The judge says the convicted gangsters committed murders in public view without fear of consequence.

FILE: An alleged leader of the 28s gang, George 'Geweld' Thomas (L) and his 16 co-accused in court. Picture: Thomas Holder/EWN.

CAPE TOWN - A Western Cape High Court judge presiding over the trial of a gang boss and 16 others says socio-economic problems cannot be blamed for the violent crimes committed by gangsters.

Judge Chantel Fortuin on Wednesday sentenced convicted gang boss George 'Geweld' Thomas to seven life jail terms.

Six of the other 16 men are convicted for various crimes committed between 2006 and 2010 were also handed life sentences.

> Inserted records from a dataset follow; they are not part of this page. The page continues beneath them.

First-principles data

L12 LuPd₃ by DFT-LDA → average volume per atom 15.7 Å³/atom; vs measured: volume 16.43 Å³/atom (diffraction)
Al₃AsP₂ (P3m1) by GFN1-xTB (tight binding) → average volume per atom 21.5 Å³/atom
wurtzite magnesium selenide (P6₃mc), at 6 GPa by DFT (PBE) → average volume per atom 24.6 Å³/atom
delafossite CuInO₂ by DFT (PBEsol) (remark: doubtful) → linear expansion coefficient α∥c at room temperature 2.285 10⁻⁶/K
zirconia (ZrO₂) (P4₂/nmc) by mBJ (remark: doubtful) → hole conductivity effective mass (directional harmonic mean) 1.512 m_0
wurtzite ZnS (P63mc) by DFT (PBEsol) (remark: without LO-TO splitting) → top zone-centre optical mode 338 1/cm; vs measured: ZnS (F-43m): highest zone-centre phonon 276.9 cm⁻¹ (inelastic neutron scattering at room temperature)
delafossite copper aluminum oxide (R3̄m) by DFT-LDA → average volume per atom 9.6 Å³/atom; vs measured: volume 10.04 Å³/atom (diffraction)
TaW₃ (Cmmm) by EAM (force field) → G_VRH 128.2 GPa, E_VRH 333.2 GPa, Poisson's ratio (Voigt–Reuss–Hill average) 0.299, longitudinal sound velocity vl (polycrystalline) 4.897 km s⁻¹, vt (polycrystal) 2.621 km s⁻¹, θD^el 343.8 K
Computed values

Formula, Symmetry, Functional, Result
KCuSi4O9, C2/m, "a learned potential, on a structure that the potential relaxed and DFT didn't", "volume after relaxation with a machine-learning interatomic potential instead of DFT 15.32 Å³ per atom; formation energy from a machine-learning potential on its own relaxed structure without DFT relaxation -2.796 eV per atom; energy relative to competing phases from a machine-learning potential, on a geometry optimized with the potential but not with DFT 46 meV per atom"
AlBO₄Zn, "Pnma, #62", HSE06, theoretical VBM–CBM gap 6.30 eV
DFT results

Within vdW-DF2, a sheet of Y2GeCl2 (space group R-3m) (1 layer) is found to have a computed energy band gap of 0.35 eV.
K<sub>2</sub>PdS<sub>2</sub> (010) (space group Cmc2<sub>1</sub>) (5.7 Å film) was studied in r2SCAN+SOC, where its E<sub>vac</sub> − E<sub>CBM</sub> equals 1.56 eV.
Within PET-OMat-S (machine-learned potential), Hf2WPt (space group Cmmm) is found to have a volume per atom of 18.3 Å3/atom.
W2MoAl (space group Ama2) was studied in BEEF-vdW, where its density of electronic states g(E) within roughly 0.4 eV on either side of the Fermi level equals 0.403 states/eV per atom.
The Co<sub>Hf</sub> defect (6-fold site) in Hf<sub>3</sub>Ge<sub>2</sub> (space group P4/mbm) (8.33% Co) was studied in HSE06, where its density of electronic states g(E) within roughly 0.4 eV on either side of the Fermi level equals 0.432 states/eV per atom.
Within AM05+U+SOC, the Fe<sub>Sn</sub> defect in SnS<sub>2</sub> (space group I4<sub>1</sub>/amd) (1 in 8) is found to have a net spin magnetisation per cell of 1.999 μ_B, a maximum atom-resolved spin moment of 2.430 μ_B and a magnitude of the largest atomic orbital magnetic moment of 0.033 μ_B.
The P<sub>C</sub> defect (next to 4 Si) in WSi<sub>2</sub>C<sub>3</sub> (space group P3m1) (1 in 12) was studied in r2SCAN, where its energy of substitution equals 1.20 eV.
Within optB88-vdW, Mg<sub>2</sub>Si<sub>3</sub>O<sub>8</sub> (110) (space group C2/m) (9.4 Å film) is found to have an E<sub>vac</sub> − E<sub>CBM</sub> of 3.47 eV.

Calculated properties

Fe3Ir8 (space group C2/m), shear strain of +3.38% between the [001] and [010] directions | PBEsol | calculated energy band gap 0.00 eV
C10H18Br2N4S2Sn (space group P-1), 2 GPa | DD-PBE0 | calculated energy band gap 5.46 eV
CuAu-type IrNb, -2% strain applied along the [001] axis | GW (G₀W₀@PBEsol) | calculated energy band gap 0.00 eV; vs experiment: unstrained IrNb (phase not stated): band gap = 0 eV (a metal, no gap)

The court heard how Thomas meticulously targeted his victims and hunted them down like animals.

Thomas, a well-trained sharpshooter, is known to have murdered his victims with one shot using a hunting rifle.

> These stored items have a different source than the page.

Formula & Space group & Theory & Calculated minimum direct band gap [eV] \\
\hline
RbEuV$_{2}$O$_{7}$ & R3 & r²SCAN & 0.76 \\
SCl$_{2}$ & P2$_{1}$ & HSE06 & 2.93 \\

Ba2WO5 (Pnma), substitutional Se impurity at the O site (SeO) (site 3 of 4), 1 out of 20 | DFT-PBEsol | substitution energy 3.91 eV
Hf2Sn (I4/mmm), (001) face, film thickness 4.8 Å | vdW-DF-C09 | D(E) averaged from about 0.2 eV below to about 0.2 eV above E_F 1.423 states/eV per atom
K2MoO3S (C2/m) | DFT-r2SCAN | calculated largest E_g near the Fermi energy 3.249 eV | calculated electronic gap between occupied and empty levels 3.249 eV
BaMn3As3 (P6_3/m), (10-10) face, film thickness 15.0 Å | DFT-PBEsol (remark: doubtful: the cells may be in different spin or electronic states, so their differences needn't come from the stated change) | D(E) averaged from about 0.2 eV below to about 0.2 eV above E_F 0.577 states/eV per atom | DOS spin polarization near E_F -7.52 % | largest local spin magnetic moment μ_spin 1.899 μB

DFT results

r²SCAN run on Na2PdSe2 (space group Cmc21) finished: electron DOS mass m_de = 2.2 m_e, N_C (300 K) = 8.4e+19 cm⁻³, energy offset of the second conduction band from the first = 0.24 eV, valence-band hole effective mass = 1.5 m_e, valence band DOS mass = 1.6 m_e, effective density of states in the valence band at 300 K = 5.2e+19 cm⁻³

{"formula": "Zn4S2SeTe", "sg": "P3m1", "xc": "TPSS", "theoretical E_g [eV]": 0.47}
{"formula": "In2Mg2S3Te2", "sg": "P-3m1", "xc": "HSE06+D3", "theoretical E_g [eV]": 2.01}
{"formula": "IrAg2Br6", "sg": "Fm-3m", "xc": "DFT (LDA)", "density of states within about 0.2 eV of the Fermi energy [states/eV per atom]": 0.695}
{"formula": "PtSnHfTe6", "sg": "Cm", "xc": "DFT-PBEsol", "atomic volume [Å3/atom]": 28.4}
{"formula": "MnCo3", "sg": "P-6m2", "case": "on the lattice of WCo3", "measured": "unstrained Co0.75Mn0.25 (alloy, Fm-3m): saturation moment per atom 0.5 μB (magnetisation)", "xc": "r2SCAN+SOC", "net spin moment [μB/atom]": 2.22}
{"formula": "ReCrO6", "sg": "P4/mmm", "case": "lattice parameters set to CrMoO6 values", "xc": "DFT-r2SCAN", "mean nearest-neighbour (NN) spacing [Å]": 1.848, "average distance from the Re site to its 6 nearest neighbors [Å]": 1.850}
{"formula": "Cd4Ni3", "sg": "R-3m", "xc": "MACE-MPA-0 (machine-learned potential)", "VRH shear modulus G [GPa]": 16.85, "E_VRH [GPa]": 46.74, "single-crystal elastic constant C11 [GPa]": 90.45, "single-crystal elastic constant C12 [GPa]": 64.34, "single-crystal elastic constant C13 [GPa]": 56.80, "single-crystal elastic constant C33 [GPa]": 85.91}
{"formula": "Ni5Ag2", "sg": "I4/mmm", "xc": "DFT-HSE06", "remark": "doubtful: the cell isn't fully relaxed", "net spin moment [μB/atom]": 0.62}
HSE06 predicts that La2MgO4 (space group Pbam) has a calculated minimum direct band gap of 3.97 eV, a crystal density of 5.99 g/cm3 and a decomposition energy (negative if stable) of 202 meV atom⁻¹.
r2SCAN+rVV10 gives AlMoSb11As11Te36 (space group No. 1) a maximum local magnetic moment of 2.14 μ_B, a magnetization of 0.00 T and an energy by which FM order is favored over the best competing order of -4 meV per magnetic atom.
PBEsol gives the (10-1) surface of Y2GaSn (space group P21/m) a work function of 2.84 eV.
HSE06 predicts that Ni2Cu3Al3 (space group No. 224) has a calculated E_gap of 0.00 eV.
r2SCAN+rVV10 predicts that Ti2SiTe6 (space group P-31m) has a net magnetization of 0.00 μB/atom.
RPBE gives the (110) surface plane of Ta3Au4 (space group No. 139) (slab: large) a RPBE adsorption energy of O of -2.48 eV.
optB88-vdW predicts that TeSeO4 (space group No. 4) has a calculated E_gap of 2.85 eV.
r2SCANh predicts that Mn2InTaO6 (space group No. 146) has a calculated E_gap of 3.33 eV.
r2SCAN predicts that NiTi2Mo7S18 (space group No. 8) has a shear modulus μ of 31 GPa and a Young's modulus of 78 GPa.
r2SCAN predicts that the (102) surface plane of BaZn(CN2)2 (space group No. 122) has a surface energy γ of 0.59 J/m².
r2SCAN gives Co9PtAl5Te2 (space group No. 107) a crystal density of 7.99 g/cm3, a decomposition energy (negative if stable) of 165 meV atom⁻¹, a cohesive energy Ec of 4.41 eV/atom and an electronic DOS g(EF) of 0.34 per eV per atom.
r2SCAN predicts that the (001) surface plane of ZrW3Zn (space group No. 99) has a surface energy γ of 1.57 J/m².
HSE06 predicts that Sr3SbAs (space group Pnma) has a calculated E_gap of 1.47 eV.
r2SCAN (on a learned potential's structures, which DFT didn't relax again where its forces were small, with any size correction from that potential's own relaxations) predicts that LuY3Ti4O14 (space group No. 166) (ion: O, by: vacancy, directions: 3) has a 3D percolation barrier for vacancy-mediated O migration of 0.69 eV.
r2SCAN gives Sc2Ir3Al9 (space group No. 63) a formation energy of -0.90 eV/atom.
r2SCAN+rVV10 gives GaTeI (space group No. 62) a shear modulus μ of 10.9 GPa and a Young's modulus of 27.4 GPa.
Simulation summary

GW (G0W0@r2SCAN) run on Ca5MgTe5S (Cm), -1.5% biaxial strain in the (100) plane finished: calculated E_g^dir = 3.615 eV
PET-OMat-S (machine-learned potential) run on Ca2MgRu2 (Immm) finished: Hill shear modulus = 36.32 GPa, E_Hill = 91.96 GPa, Poisson's ratio (Voigt–Reuss–Hill average) = 0.266, isotropic aggregate V_P = 4.974 km s⁻¹, aggregate shear-wave velocity V_S = 2.809 km s⁻¹, θ_D^el = 331.4 K
r2SCAN+SOC run on Ti3MoIn2 (Cmmm) finished: E_f = -0.3 eV atom⁻¹
DFT-HSE06 run on AgGaS2 (R-3m), +1.5% shear strain between [11-20] and [1-100] (remark: doubtful) finished: harmonic average of the effective mass of holes over crystal directions = 0.557 m_e
vdW-DF2 run on C15H15N3O2 (P-1), pressure: 2 GPa finished: calculated E_g = 1.3 eV
DFT-HSE06 run on Ge2H12B2N2 (P21/c), at 1 GPa finished: calculated E_g = 4.7 eV
DFT-r2SCAN run on Zr6AgZn (Pm-3) finished: E_f = -0.1 eV atom⁻¹
PBEsol+D3 run on CsLiGeF6 (P312) finished: bulk modulus K = 34 GPa
MACE-MPA-0 (machine-learned potential) run on CuIn2BiSe2 (I-4m2) finished: bulk modulus K = 45 GPa
Stillinger-Weber (force field) run on CdHg3Zn4Te8 (P3m1) finished: lowest zone-center optical phonon frequency (negative if imaginary) = 15.91 cm⁻¹
DFT-PBEsol run on CoPd3 (R-3m) finished: DOS near E_F (about ±0.2 eV) = 1.081 states/eV per atom, avg. Fermi velocity v_F = 3.520 10⁵ m/s, spin polarisation near the Fermi level = -49.53 %, largest local magnetic moment (spin contribution) = 2.010 μB, orbital contribution to the magnetic moment of the most magnetic element = 0.114 μB; vs experimental value: CoPd3 (phase not stated): ordered moment 2 μB (for Co, neutron diffraction)
SevenNet-l3i5 (machine-learned potential) run on HfTi2V2N5 (R3m) finished: single-crystal elastic constant C44 = 120.2 GPa, Poisson's ratio (Voigt–Reuss–Hill average) = 0.346, isotropic aggregate V_P = 7.348 km s⁻¹, aggregate shear-wave velocity V_S = 3.566 km s⁻¹, θ_D^el = 560.8 K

Simulation summary

Compound, Symmetry, System, Theory, Offset of the first spectral maximum above the first inflection [eV]
Br6CuS2, "P-1, no. 2", -, r2SCAN, 0.5
Cu2(PO4)F, C2/c, -, r2SCAN, 0.4
KNiIO6 (potassium nickel(IV) periodate), "P312, no. 149", -, r2SCAN, 0.4
AlGd3O, "Pm-3m, no. 221", -, r2SCAN, 0.6
KNiPO4 (potassium nickel phosphate), "Pna21, no. 33", -, r2SCAN, 5.3
Br2Ho2S, "R-3m, no. 166", -, r2SCAN, 0.7
LiCrP2O7, P21, -, r2SCAN, 4.5
ClN2Nd3, "P63/mmc, no. 194", -, r2SCAN, 2.7
Cr5O16P4, "P-1, no. 2", -, r2SCAN, 5.2
Br2SSc2, "R-3m, no. 166", -, r2SCAN, 0.7
CuFNbO3, "P-1, no. 2", "element: O, hole: whole", r2SCAN, 1.7
Cu3Mo2O9, "P-1, no. 2", -, r2SCAN, 0.5
LiMnO4V, "Cmcm, no. 63", -, r2SCAN, 0.5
Stillinger-Weber (force field) gives Zn2Cd4SeS3Te2 in C2, monoclinic (ε_biax = -1.5% in the (001) plane) an energy relative to the unstrained structure of 3.175 meV atom⁻¹ and a half-trace of the in-plane stress tensor (compression negative) of -1.310 GPa.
Simulation summary

PET-MAD-S 1.6 (machine-learned potential) run on ZrAgZn (P-62m) finished: energy of formation = -0.14 eV per atom
SevenNet-0 (machine-learned potential) run on Sc3Ru4Sb (R-3m) finished: energy of formation = -0.59 eV per atom
DFT-PBEsol run on BeCd3SeTe3 (Amm2) finished: energy of formation = -0.39 eV per atom
r²SCAN+rVV10 run on HfNi4Hg (F-43m) finished: energy of formation = -0.33 eV per atom
AM05 run on TiNbPd4 (C2/m) (remark: doubtful: it includes the strain energy of another functional's geometry) finished: energy of formation = -0.53 eV per atom
DFT (r2SCAN) run on Sn2HgSeTe2 (I4/mmm) finished: energy of formation = -0.21 eV per atom
HSE06+D3(BJ) run on Re3S4Se2 (P3m1) (remark: doubtful: it includes the strain energy of another functional's geometry) finished: energy of formation = -0.25 eV per atom
hybrid DFT (HSE06) run on W2CoPd2Si4 (P3m1) finished: energy of formation = 0.18 eV per atom
MACE-MPA-0 (machine-learned potential) run on Cr2GaN (R-3m) finished: energy of formation = -0.34 eV per atom
DFT (r2SCAN) run on K2TeF2Cl4 (I4/mmm) finished: energy of formation = -1.79 eV per atom
PET-OMat-S (machine-learned potential) run on ScCsSe2 (R-3m) finished: energy of formation = -1.57 eV per atom
MACE-MPA-0 (machine-learned potential) run on RuPd2NiSi4 (Pm) finished: energy of formation = -0.54 eV per atom
DFT-PBEsol run on Ti5VFe6 (Immm) finished: energy of formation = -0.42 eV per atom
HSE06+D3(BJ) run on TaPtS2Se2 (P2/m) (remark: doubtful: it includes the strain energy of another functional's geometry) finished: energy of formation = -0.61 eV per atom
optPBE-vdW run on Ga3Al3As2Sb4 (P3m1) finished: energy of formation = -0.22 eV per atom
MS0 run on NaAlW2O8 (sodium aluminum tungstate) (P-3m1) finished: energy of formation = -2.41 eV per atom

Fortuin said Geweld and 16 henchmen, deliberately and willingly carried out their crimes in service of the 28s gang, in a bid to rule the streets of Bishop Lavis and surrounding areas.

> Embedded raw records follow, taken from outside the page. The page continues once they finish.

Computed values

When KAuTe2 in P4/mbm (no spin) is calculated with r2SCAN+rVV10, the formation energy is -0.58 eV/atom. We ran r2SCAN+U on MnSn2O6 in P4_2/mnm and found that its density is 6.43 g/cm³. When K2CoVO4(OH) in Cc is calculated with r2SCAN+U, the volume is 15.4 Å³/atom. We ran DFT (r2SCAN) on LiV3O2N2 in P6_3/mmc and found that its density is 5.51 g/cm³, its energy above competing phases is -2 meV/atom, its cohesive energy is 5.83 eV/atom and its states at Fermi level is 0.08 per eV per atom.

DFT results

formula  space group  functional  11 component of the elastic stiffness tensor in Voigt notation [GPa]  12 component of the elastic stiffness tensor in Voigt notation [GPa]  13 component of the elastic stiffness tensor in Voigt notation [GPa]  22 component of the elastic stiffness tensor in Voigt notation [GPa]  23 component of the elastic stiffness tensor in Voigt notation [GPa]  33 component of the elastic stiffness tensor in Voigt notation [GPa]
Al5SrZn2  Immm  r2SCAN  77.0  51.9  45.5  156  35.9  114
DFT results

Calculations on InAl2BN4 (P-42m) (+3.6% uniaxial strain along [001]) with DD-PBE0 yield a calculated band gap of 3.46 eV.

The (110) facet of B2 ScIr (Pm-3m, cubic) (6.8 Å film) was studied in r2SCAN, where its surface energy equals 2.0 J m⁻².
Within r²SCAN+SOC, the (010) facet of monoclinic Sc3PTe (P21/m, monoclinic) (5.8 Å film) is found to have a DOS within ~0.2 eV of E_F of 0.995 states/eV per atom.
monoclinic Hf-Ti-Rh-In compound HfTi2Rh4In (C2/m, monoclinic) was studied in HISS (remark: doubtful: it includes the strain energy of another functional's geometry), where its Hf3Rh4In–Ti3Rh4In mixing energy (R-3m endmembers as reference) equals 25.3 meV per atom.
A two-dimensional crystal of WReSe2S2 was studied in r2SCAN (remark: doubtful), where its E_vac − E_F equals 4.3 eV.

Computed values

Crystal; Symmetry; Method; Volume [Å³ per atom]
KSr2Ni2O6; C2/c; r2SCANh; 12.7
CeNb2Sb4; Pbcm; r2SCAN+rVV10; 25.1
Ir2VO7; P21/c; r2SCAN+rVV10; 10.8
Pd5Ag2Si3; Cm; r2SCAN meta-GGA; 15.1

DFT results

At the DFT (r2SCAN) level, Br$_2$I$_2$In$_2$KNa (space group P2/m) shows a formation enthalpy of -1.25 eV per atom. At the r2SCAN+D3(BJ) level, BaIn$_2$O$_6$Sn (space group R3) shows an electron effective mass m* of 0.23 m_0. At the OFR2 level, ScRh2PtB (space group P4/mmm) shows a D(E) averaged from about 0.2 eV below to about 0.2 eV above E$_F$ of 0.060 states/eV per atom. At the DFT-PBEsol level, HgS$_2$Zn (space group Cm) shows a theoretical smallest direct gap of 0.480 eV.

Calculated properties

Crystal & Symmetry & Method & net spin moment [Bohr magnetons per atom] \\
\hline
(SBrF2)(AsF6) & P1 & r2SCAN+D4 & 0.00 \\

DFT results

CaSiF₆ (calcium hexafluorosilicate) [R3̄], without spin polarization by r²SCAN → incompressibility 12 GPa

Simulation summary

Hf3Zr7Ga3Sb3 (P-62m) | r2SCAN meta-GGA | (ρλ)_max (worst transport axis): 35.5 ×10⁻¹⁶ Ω m²
tetragonal WAl14 intermetallic (P4_2/mnm) | r2SCAN meta-GGA | (ρλ)_max (worst transport axis): 19.2 ×10⁻¹⁶ Ω m²
tetragonal ScMgZr2N (scandium magnesium zirconium nitride) (P4/mmm) | r2SCAN meta-GGA | (ρλ)_max (worst transport axis): 17.1 ×10⁻¹⁶ Ω m²
Sc8CoAu2 (C2/m) | r2SCAN meta-GGA | (ρλ)_max (worst transport axis): 76.6 ×10⁻¹⁶ Ω m² | degree of transport spin polarisation: 75 %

She said the men often committed murders in full public view without fear of consequence.

The judge argued that the brutality of these crimes convinced her to hand down maximum sentences.

GEWELD CONTROLLED 28S GANG LIKE ENTERPRISE

Fortuin ruled that Thomas used his high rank within the 28s prison gang to order the murders of seven people between 2008 and 2010.

Arguing in aggravation of sentence, the prosecution reminded the court of his previous convictions of house breaking as a nine-year-old, murder as a 20-year-old and assault of a prison warder during his incarceration.

In response, Geweld told the court he retaliated because the warder had sexually assaulted him at Brandvlei Prison.

The 49-year-old continued to deny involvement in the crimes he's been convicted of and believes an appeal could be successful.

Fortuin said during his time as an awaiting trial prisoner at five different facilities, Thomas made more than 1,300 cellphone calls to his henchmen every month.

Cellphone records revealed all the calls were made after 4pm which is when prison warders changed shifts.

The judge said the state successfully proved the convicted gang boss controlled the prison gang as an enterprise.

'I'M NOT A LETHAL GANG BOSS'

During his testimony, Thomas said he's not the lethal gang boss the prosecution alleges he is.

Thomas claimed to no longer be an active member of the 28s gang.

He argued that he has not been in a position to order any murders while he has been in jail.

Thomas has also denied being a danger to society adding he's often praised for his good behavior in prison.

The convicted gang boss denied having a high rank within the gang, saying as a 'sergeant', he was only able to train new members and not order instructions.

Fortuin however has rejected the testimony as improbable.